The rest of the fallout from that draft included the NHL going to a lottery system whereby the lower you finished, while giving you a better chance at gaining the number one overall pick, did not guarantee you the first pick. The Devils, with Muller, would actually see more immediate improvement than the Penguins (making the playoffs in 1988 and going all the way to the Wales Conference Finals that year) while the Pens would not make the playoffs for the first time in the Lemieux era until 1989. However, by 1991, the Devils would trade “Captain Kirk” to the Canadiens for Tom Chorske and Stephane Richer, who was a key component on the Devils first Stanley Cup team in 1995.
In the end, it could be said that everything worked out for everyone involved: the Penguins got Mario and he led them to two Stanley Cups as a player and a third as team owner. But more importantly on the Pittsburgh side of things: he helped keep the team in the city not once, but twice. From the NHL’s perspective, they got a superstar player who would help revitalize a team that was a doormat really since their inception into the league and got incentive to fix a draft system that was broken. The Devils got an immediate superstar in Kirk Muller, who would lead them through the late 80s as captain and undisputed leader. His trade to Montreal would also bring them one of the bigger figures from their ’95 Cup team.
It is easy to look back at this whole affair with 20/20 hindsight and see how everything played out fine for both the teams and the league.

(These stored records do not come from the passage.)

rock-salt PbS by r²SCAN => longitudinal velocity of sound 3.68 km/s; vs lab value: longitudinal speed of sound 3450 m/s, or 3.45 km/s (300 K, ultrasonic pulse-echo)
RbC8 [Fddd] by vdW-DF2 => longitudinal velocity of sound 8.56 km/s, shear wave velocity 5.22 km/s, ΘD 291 K; vs lab value: Debye temperature 361.9 K (calorimetric, low-temperature calorimetry)
spinel CdCr2Se4 by AM05 => longitudinal velocity of sound 4.30 km/s, shear wave velocity 2.12 km/s, ΘD 252 K; vs lab value: Debye temperature 237 K (polycrystal, calorimetric, low-temperature heat capacity)
KI [Fm-3m] by optB86b-vdW => longitudinal velocity of sound 2.64 km/s, shear wave velocity 1.46 km/s, ΘD 130 K; vs lab value: longitudinal speed of sound 2.57 km/s (298 K), transverse speed of sound 1.382 km/s (rock salt, single crystal, 295 K, Hill average of single-crystal constants, ultrasonic pulse), Debye temperature 132 K (limit as T approaches 0 K)
hexagonal WC by LAK => longitudinal velocity of sound 7.20 km/s, shear wave velocity 4.42 km/s, ΘD 660 K; vs lab value: longitudinal speed of sound 7.04 km/s (ceramic, hot-pressed, 2.8 wt% W2C, about 1% porosity), transverse speed of sound 4.18 km/s (ultrasonic), Debye temperature 617 K (from elastic constants, per gram-atom of alloy)
alunite (KAl3(SO4)2(OH)6) by r2SCAN+D3 => longitudinal velocity of sound 7.12 km/s, shear wave velocity 4.43 km/s, ΘD 682 K
rutile CrO2 [P42/mnm] by rev-vdW-DF2 => longitudinal velocity of sound 9.00 km/s, shear wave velocity 4.84 km/s, ΘD 746 K
L12 ZrRh3 [Pm-3m] by MS2 => longitudinal velocity of sound 6.12 km/s, shear wave velocity 3.46 km/s, ΘD 462 K; vs lab value: Debye temperature 436 K (calorimetric)
spinel CuRh2S4 [Fd-3m] by PBE => longitudinal velocity of sound 5.29 km/s, shear wave velocity 2.48 km/s, ΘD 322 K
zinc-blende InP [F-43m] by r2SCAN+D3 => longitudinal velocity of sound 4.95 km/s, shear wave velocity 2.69 km/s, ΘD 301 K; vs lab value: longitudinal speed of sound 5.16 km/s, transverse speed of sound 3.08 km/s, Debye temperature 420 K (cubic, 300 K)
La3Te4 [I-43d] by PBE => longitudinal velocity of sound 3.49 km/s, shear wave velocity 1.85 km/s, ΘD 192 K; vs lab value: Debye temperature 205 K (calorimetric, low-temperature heat capacity)
LiCa3OsO6 [R-3c] by vdW-DF3-opt2 => longitudinal velocity of sound 6.04 km/s, shear wave velocity 3.40 km/s, ΘD 491 K
chalcopyrite CdGeAs2 by optB88-vdW => longitudinal velocity of sound 4.09 km/s, shear wave velocity 2.22 km/s, ΘD 247 K; vs lab value: longitudinal speed of sound 3.78 km/s, Debye temperature 253 K (single crystal)
PtTe [R-3m] by PBEsol => longitudinal velocity of sound 3.03 km/s, shear wave velocity 1.55 km/s, ΘD 179 K
Tl [P63/mmc] by revTPSS => longitudinal velocity of sound 2.00 km/s, shear wave velocity 0.825 km/s, ΘD 88.7 K; vs lab value: longitudinal speed of sound 1630 m/s (hcp), transverse speed of sound 480 m/s, or 0.48 km/s, Debye temperature 78.5 K (low-temperature value)
CaMgSi [Pnma] by r²SCAN => longitudinal velocity of sound 7.09 km/s, shear wave velocity 4.45 km/s, ΘD 513 K
cubic CoSe2 [Pa-3] by RPBE => longitudinal velocity of sound 4.79 km/s, shear wave velocity 2.83 km/s, ΘD 361 K; vs lab value: Debye temperature 345 K (calorimetric, low-temperature specific heat)
Fe2As [P4/nmm] by r²SCAN => longitudinal velocity of sound 4.60 km/s, shear wave velocity 2.08 km/s, ΘD 288 K; vs lab value: Debye temperature 296 K (polycrystal, calorimetric, low-temperature specific heat)
pyrite-type PtSb2 [Pa-3] by AM05 => longitudinal velocity of sound 4.34 km/s, shear wave velocity 2.41 km/s, ΘD 281 K; vs lab value: Debye temperature 330 K (pyrite, single crystal, 0 K, calorimetric, approximate)
CeNi2Al3 [P6/mmm] by optB88-vdW => longitudinal velocity of sound 5.98 km/s, shear wave velocity 3.42 km/s, ΘD 446 K
zinc-blende AlAs [F-43m] by MS2 => longitudinal velocity of sound 6.08 km/s, shear wave velocity 3.49 km/s, ΘD 404 K; vs lab value: longitudinal speed of sound 5.7 km/s (approximate, derived from GaAs/AlAs superlattice line frequencies with elastic model, along growth axis, Raman folded acoustic phonons), Debye temperature 417 K (cubic, 300 K)
LaV2Al20 [Fd-3m] by optB88-vdW => longitudinal velocity of sound 6.94 km/s, shear wave velocity 4.12 km/s, ΘD 529 K; vs lab value: Debye temperature 430 K (CeCr2Al20-type cubic, powder, calorimetric, heat capacity)
bixbyite Y2O3 by vdW-DF2 => longitudinal velocity of sound 6.64 km/s, shear wave velocity 3.52 km/s, ΘD 466 K; vs lab value: longitudinal speed of sound 6.66 km/s (cubic, polycrystal, 298 K, resonance), transverse speed of sound 3.712 km/s (polycrystal, 99.7% dense, ultrasonic), Debye temperature 460 K (bixbyite)
L10 PtHg by vdW-DF2 => longitudinal velocity of sound 2.62 km/s, shear wave velocity 0.917 km/s, ΘD 110 K; vs lab value: PtHg (tetragonal, P4/mmm): Debye temperature 206 K (from recoil-free fraction, in two-phase PtHg/Hg2Pt sample, 199Hg Mössbauer spectroscopy)
AlB2-type CrB2 by vdW-DF2 => longitudinal velocity of sound 9.30 km/s, shear wave velocity 5.64 km/s, ΘD 916 K; vs lab value: Debye temperature 726 K
marcasite-type RuSb2 by r2SCAN+D3 => longitudinal velocity of sound 5.30 km/s, shear wave velocity 3.18 km/s, ΘD 375 K; vs lab value: Debye temperature 359 K (single crystal, calorimetric, specific heat)
Nb3Ir [Pm-3n] by r²SCAN => longitudinal velocity of sound 5.77 km/s, shear wave velocity 3.11 km/s, ΘD 398 K; vs lab value: Debye temperature 377 K (A15)
CsCl-type CsI [Pm-3m] by BLYP => longitudinal velocity of sound 1.81 km/s, shear wave velocity 0.959 km/s, ΘD 78.8 K; vs lab value: longitudinal speed of sound 2.225 km/s (CsCl type, 286 K, Hill average of single-crystal elastic constants, ultrasonic pulse), transverse speed of sound 1.267 km/s (CsCl structure, polycrystal, derived from elastic constants and density, VRH average), Debye temperature 100 K
magnetite (Fe3O4) [Fd-3m] by revPBE => longitudinal velocity of sound 6.70 km/s, shear wave velocity 3.19 km/s, ΘD 482 K; vs lab value: longitudinal speed of sound 7.4 km/s (magnetite), transverse speed of sound 3407 m/s (magnetite, inverse spinel, single crystal, isotropic aggregate average from single-crystal constants, GHz ultrasonic interferometry), Debye temperature 314 K (300 to 800 K, effective value for Fe on octahedral B site only, from recoil-free fraction, Mössbauer line areas)
α-NbO2 [I41/a] by revPBE+D3 => longitudinal velocity of sound 7.46 km/s, shear wave velocity 3.70 km/s, ΘD 540 K; vs lab value: longitudinal speed of sound 7.832 km/s (tetragonal, 296 K, Hill average from single-crystal constants, ultrasonic pulse), transverse speed of sound 4.041 km/s (tetragonal, 296 K, Hill average from single-crystal constants, ultrasonic pulse), Debye temperature 597 K (from elastic constants, from low-temperature ultrasonic elastic constants)
PbTaSe2 [P-6m2] by vdW-DF-cx => longitudinal velocity of sound 3.18 km/s, shear wave velocity 1.48 km/s, ΘD 142 K; vs lab value: Debye temperature 144 K (single crystal, calorimetric, low-temperature heat capacity)
rock-salt PbTe [Fm-3m] by MS2 => longitudinal velocity of sound 3.10 km/s, shear wave velocity 1.81 km/s, ΘD 175 K; vs lab value: longitudinal speed of sound 2910 m/s (300 K, ultrasonic pulse-echo), transverse speed of sound 1610 m/s, or 1.61 km/s (300 K, ultrasonic pulse-echo), Debye temperature 125 K (cubic, single crystal)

Both the Pens and the Devils have the same number of Cups today at three, so we could say that everything worked out. Conversely, there could be a tendency to say that the Devils got the short end of the stick and that they could have had even more should Lemieux been drafted by them. It did not work out that way and we will never know. What is known is how deathly serious getting Mario was at the time. The Devils and the Penguins were in dire straits as franchises and Lemieux was a franchise player, he could only go to one team, but the hockey world got two stable, great franchises out of him.